Meeting Notes, Wednesday 22 Aug
-------------------------------

Block 5 - MN to MN Replication

- Can we move forward with a single CN running the replication service, and continue to debug / develop replication with multple CN participation?

- Perhaps switch from even driven replication to audit driven? i.e. a process iterates through system metadata, evaluating number of replicas. If insufficient, then schedule a replication task

  - After synchronization, the rate of addition is quite low, so event driven repl shouldn't be a problem
  - But sync and repl at the same time creates a lot of traffic
  - both auditing and events end up populating the replication job queue - so creating the jobs is not an issue, it is the subsequent processing

- Auditing needs to check on availability of replicated objects from member nodes

- Computing checksums can be expensive, so try to avoid doing it for every object. Need to determine the frequency of checksum calculation to achieve some level of certainty that content is consistent

- Need to evaluate replication policy for each object to ensure it makes sense - e.g. a user may specify that a 2TB object needs to be replicated to multiple MNs.

- Need to track state of MNs to determine if it should be set to up/down. This should be a manual process by "operations staff" to evaluate state of MN

- Need a mechanism for MN operators to notify of planned activities (e.g. outages)

- Need to perform base monitoring of all MNs (e.g. Nagios watching monitor/ping)


ACTIONS (Block 5):

- Run replication from a single CN, to enable debugging

- Need to start evaluating NodeReplicationPolicy properties to help guide replication, or at least

- Prioritization should be dropped down to a single request factor. Can make this progressively more complex, but start simple.

- More instrumentation
  - more realtime view of events, hazelcast
  - on a per PID basis - track status of the cluster of requests
  - setup a shared logging point
  - See also section on monitoring / instrumentation above  (Block 3).

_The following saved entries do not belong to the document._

Neural-network predictions for known or invented materials (not first-principles results).

When the Ni–Pt exchange defect in NiPt₃Si₄ (P2₁/m) (charge: 0) is calculated with ML-r²SCAN, the energy to exchange two nearby atoms is -0.03 eV.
Predictions of a model fitted to DFT for real and hypothetical materials (not calculations)

Task: estimate the ML-r2SCAN+U result for monoclinic CoLi₂O₃ (space group C2/m).
Answer: bulk modulus B_0 131 GPa

Q: What does ML-r2SCAN+U give for monoclinic Ti₂NpO₆ (space group C2/m)?
A: The bulk modulus B_0 is 168 GPa.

- Sanity checks for replication policy

- How is preservation policy influenced by replication policy? Preservation policy documents need to be updated to be clear that prservation can be influenced by user choices for content replication.


Block 6 - Scalability


- As we move from 5 --> 20 --> 40 MNs, communication among node operators will be important, and management overhead will increase
- There's an outstanding ticket for 'implementing a notification system' for operators, e.g. when syncFailed events occur
- Reports to MN operators should likely be in digest form, perhaps sent on say, every 5th consecutive failed sync attempt
- Cooperative agreement mentions we will create a help desk (functionality will be available)
- We may need to change code in metacat to NOT store all metadata|data files in a single directory (/var/metacat/documents|data)

- HTTPS can be a bottleneck - may want to drop to HTTP for certain content transfer.

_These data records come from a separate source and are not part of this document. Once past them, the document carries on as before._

Values estimated by a neural network

| formula | space group | case | functional | remark | result |
|---|---|---|---|---|---|
| amorphous SiO2/HfO2 with an oxide layer of 50% Ca and 50% Mo | - | - | ML-DFT-r2SCAN | a learned potential made the glass; this method failed a lab check; the HfO2 is largely crystalline | ΔVT -0.518 V |
| titanium disulfide/ML WSi₂N₄ contact | - | - | ML-r2SCAN+rVV10 with HSE06 band edges | this method failed a lab check | electron Schottky barrier 2.38 eV |
| Ag2CdGeSe4 | I-42m | Dy on Ge's site | ML-r2SCAN+rVV10 with HSE06 band edges | further charges may be stable; 4f levels left out | charge-state transition level (0/1−) referenced to the VBM 0.11 eV |
| Sb3TeS2 | P-3m1 | - | ML-vdW-DF-cx | - | predicted E_gap 0.00 eV |
| Zr₂Sb₂H(001) surface | C2/m | - | ML-DFT-r2SCAN | - | work function Φ 4.09 eV |
| Al₂SrAs₂(101̄4) surface | R3̄m | - | ML-DFT-r2SCAN | - | ionization potential (IP) 3.22 eV |
| amorphous Nb-B-Al-O (cation ratio Nb:B:Al = 50:32:18) | - | - | ML-r2SCAN+rVV10 | a learned potential made the glass | elastic modulus 64 GPa |
| ordered Hf₀.₈₇₅Zr₀.₁₂₅O₂ | P1̄ | point defect Ta_Hf | ML-DFT-HSE06 | further charges may be stable | charge-state transition level (1+/0) referenced to the VBM 4.42 eV |
| lead titanate (210) (P4mm)/indium monoselenide (0001) (P6̄m2) stack | - | - | ML-r2SCAN+rVV10 with HSE06 band edges | - | barrier height for holes going from PbTiO₃ to InSe -0.01 eV |
| barium indate (100) (Ima2) grown on silica(001) (P4₁2₁2) | - | - | ML-r2SCAN+rVV10 | this method failed a lab check | work of separation per unit area 2.79 J/m2 |
| MgCu₂GeTe₄ | I4̄2m | point defect Zr_Mg, growth conditions most conducive to defect formation | ML-r2SCAN+rVV10 with HSE06 band edges | further charges may be stable | energy of defect formation with the Fermi level at the gap centre 1.78 eV |
| InBaC(210) surface | P4₂/mmc | - | ML-DFT-r2SCAN | - | work function Φ 2.52 eV |
| Sr4Hf2Nb2O13 | P1 | - | ML-DFT-r2SCAN | - | enthalpy of formation -3.42 eV per atom |
| K2Pd3S4 | Fddd | temperature: 300 | ML-r2SCAN+rVV10 | - | direction-averaged phonon thermal conductivity of the isotopically pure crystal at 300 K from the Boltzmann transport equation with r2SCAN 1.60 W/m-K |
| sodium tantalate (001) with a copper(111) overlayer | - | - | ML-r2SCAN+rVV10 with HSE06 band edges | - | electron Schottky barrier 0.22 eV |
| Sc5C2 | C2/m | - | ML-DFT-r2SCAN | - | free-carrier plasma frequency 1.70 eV |
| InAlP (In fraction 0.75)/InGaAs (In fraction 0.4375) interface, coherently strained to (110)-oriented GaAs | - | - | ML-HSE06 with spin–orbit coupling | this method failed a lab check | barrier height for holes going from In₀.₇₅Al₀.₂₅P to In₀.₄₃₇₅Ga₀.₅₆₂₅As -0.67 eV |
| O-terminated diamond(111)/niobium monoboride interface | - | - | ML-r2SCAN with HSE06 band edges | this method failed a lab check | electron Schottky barrier 3.35 eV |
| CsHTe | Amm2 | - | ML-DFT-r2SCAN | - | electronic contribution to the dielectric constant from r2SCAN 4.41 |
| RuMgNa₂H₆ | P3̄m1 | evaluated at temperature T = 300 K | ML-DFT-r2SCAN | - | isotope-pure lattice thermal conductivity (LTC) 6.0 W/m-K |
| indium phosphide (001)/TaPt₂ interface | - | - | ML-DFT-r2SCAN | - | interfacial energy 0.88 J/m2 |
| amorphous Hf-Si-Y-Sc-O (cation ratio Hf:Si:Y:Sc = 33:30:29:8) | - | - | ML-DFT-r2SCAN | a learned potential made the glass | εs 13.7 |
| SnGaBa₂ | Fm3̄m | - | ML-DFT-r2SCAN | - | free-carrier plasma frequency 4.00 eV |
| lithium selenide (110) (Fm3̄m)/beryllium sulfide (110) (F4̄3m) stack | - | - | ML-r2SCAN+rVV10 with HSE06 band edges | - | barrier height for holes going from Li₂Se to BeS 0.52 eV |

- Client connections/negotiation/socket opening/closing is inefficient if it's done on *every* connection.  connection pooling could be used

ACTIONS (Block 6)
- Add an administrative email list used for announcing policy changes, planned outages, etc.  This list would be exempt from highly technical reporting that may be sent to the node contact subject.

- Perform some capacity tests on metacat.  Look at how many random sy|sci meta documents can be inserted until it breaks.  Determine the filesystem, databases, and memory constraints.




Block 7,8 - Member Nodes

- Bringing member nodes online: DUG discussion involved trust among MNs - access control on one MN needs to be respected on all other MN replica

- May need an MN 'dashboard' that shows the status of objects, if the replication policy is fulfilled, etc

- Potential new MN software stacks: Fedora, iRods

Note: An MN agreeing to be a replication target is trying to be a good citizen.  The node wants it's data replicated but doesn't want to 'freeload'.  Perhaps the number of replicas from objects from that node can be somewhat proportional to disk space offered as replication target.  If so, would that then be a useful thing to 'dashboard'?

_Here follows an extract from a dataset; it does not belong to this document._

According to ML-HSE06 + spin-orbit coupling, AlP$_{0.4375}$As$_{0.5625}$/In$_{0.3125}$Al$_{0.6875}$As$_{0.875}$P$_{0.125}$, strained to GaAs (110) (remark: this method failed a lab check) has a ΔE$_{v}$ (AlAs$_{0.5625}$P$_{0.4375}$ relative to In$_{0.3125}$Al$_{0.6875}$As$_{0.875}$P$_{0.125}$) of -0.44 eV. According to ML-HSE06 + spin-orbit coupling, Cd$_{0.5625}$Zn$_{0.4375}$Se/GaP, strained to AlAs$_{0.625}$P$_{0.375}$ (001) (remark: this method failed a lab check) has a ΔE$_{v}$ (Zn$_{0.4375}$Cd$_{0.5625}$Se relative to GaP) of -0.30 eV. At the ML-HSE06 + spin-orbit coupling level, Mg$_{0.875}$Hg$_{0.125}$Te/Hg$_{0.125}$Zn$_{0.375}$Cd$_{0.5}$Te, strained to CdTe (001) (remark: this method failed a lab check) shows a ΔE$_{v}$ (Hg$_{0.125}$Mg$_{0.875}$Te relative to Hg$_{0.125}$Zn$_{0.375}$Cd$_{0.5}$Te) of -0.63 eV. According to ML-HSE06 + spin-orbit coupling, Al$_{0.375}$Ga$_{0.625}$As$_{0.75}$P$_{0.25}$/In$_{0.3125}$Ga$_{0.6875}$As$_{0.9375}$P$_{0.0625}$, strained to InP (001) (remark: this method failed a lab check) has a ΔE$_{v}$ (Al$_{0.375}$Ga$_{0.625}$As$_{0.75}$P$_{0.25}$ relative to In$_{0.3125}$Ga$_{0.6875}$As$_{0.9375}$P$_{0.0625}$) of -0.13 eV. According to ML-HSE06 + spin-orbit coupling, Cd$_{0.3125}$Mg$_{0.6875}$S$_{0.625}$Te$_{0.375}$/Zn$_{0.4375}$Hg$_{0.5625}$Se, strained to InP (001) (remark: this method failed a lab check) has a ΔE$_{v}$ (Cd$_{0.3125}$Mg$_{0.6875}$S$_{0.625}$Te$_{0.375}$ relative to Hg$_{0.5625}$Zn$_{0.4375}$Se) of -0.09 eV. According to ML-HSE06 + spin-orbit coupling, Ga$_{0.875}$In$_{0.125}$Sb/In$_{0.1875}$Al$_{0.4375}$Ga$_{0.375}$Sb, strained to InP (001) (remark: this method failed a lab check) has a ΔE$_{v}$ (In$_{0.125}$Ga$_{0.875}$Sb relative to In$_{0.1875}$Al$_{0.4375}$Ga$_{0.375}$Sb) of 0.18 eV. At the ML-HSE06 + spin-orbit coupling level, InAs/In$_{0.125}$Ga$_{0.875}$As$_{0.125}$Sb$_{0.875}$, strained to Zn$_{0.6875}$Cd$_{0.3125}$S (001) (remark: this method failed a lab check) shows a ΔE$_{v}$ (InAs relative to In$_{0.125}$Ga$_{0.875}$As$_{0.125}$Sb$_{0.875}$) of -0.75 eV. According to ML-HSE06 + spin-orbit coupling, In$_{0.4375}$Al$_{0.1875}$Ga$_{0.375}$As/Mg$_{0.9375}$Cd$_{0.0625}$Se, strained to GaP (001) (remark: this method failed a lab check) has a ΔE$_{v}$ (In$_{0.4375}$Al$_{0.1875}$Ga$_{0.375}$As relative to Cd$_{0.0625}$Mg$_{0.9375}$Se) of 1.72 eV.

Member Node Materials / Help
----------------------------
Candidate Member nodes: https://docs.google.com/spreadsheet/ccc?key=0Ai3ryhJR2IgZdDdlUlRsWmo3YmRQa2pUYVBsX09CQ2c#gid=0
(copied from the operations docs in subversion)

New MNs:
- Dryad
- ONEShare
- AKN
- UNM  Earth Data Analysis Center

- Brazil

- ILTER



ACTIONS (Block 7,8)
Suggestions for usability group:
Meeting Notes, Day 3 08/23/2012
-------------------------------

Block 9 - DataNet Interoperability

Overview slides by Dave on DataONE
Overview slides by Michael on iRODS

Database generated IDs are unique within an iRods installation, but not guaranteed globally unique.

Perhaps 50 - 100 installations of iRods. Mostly standalone (their own iCat)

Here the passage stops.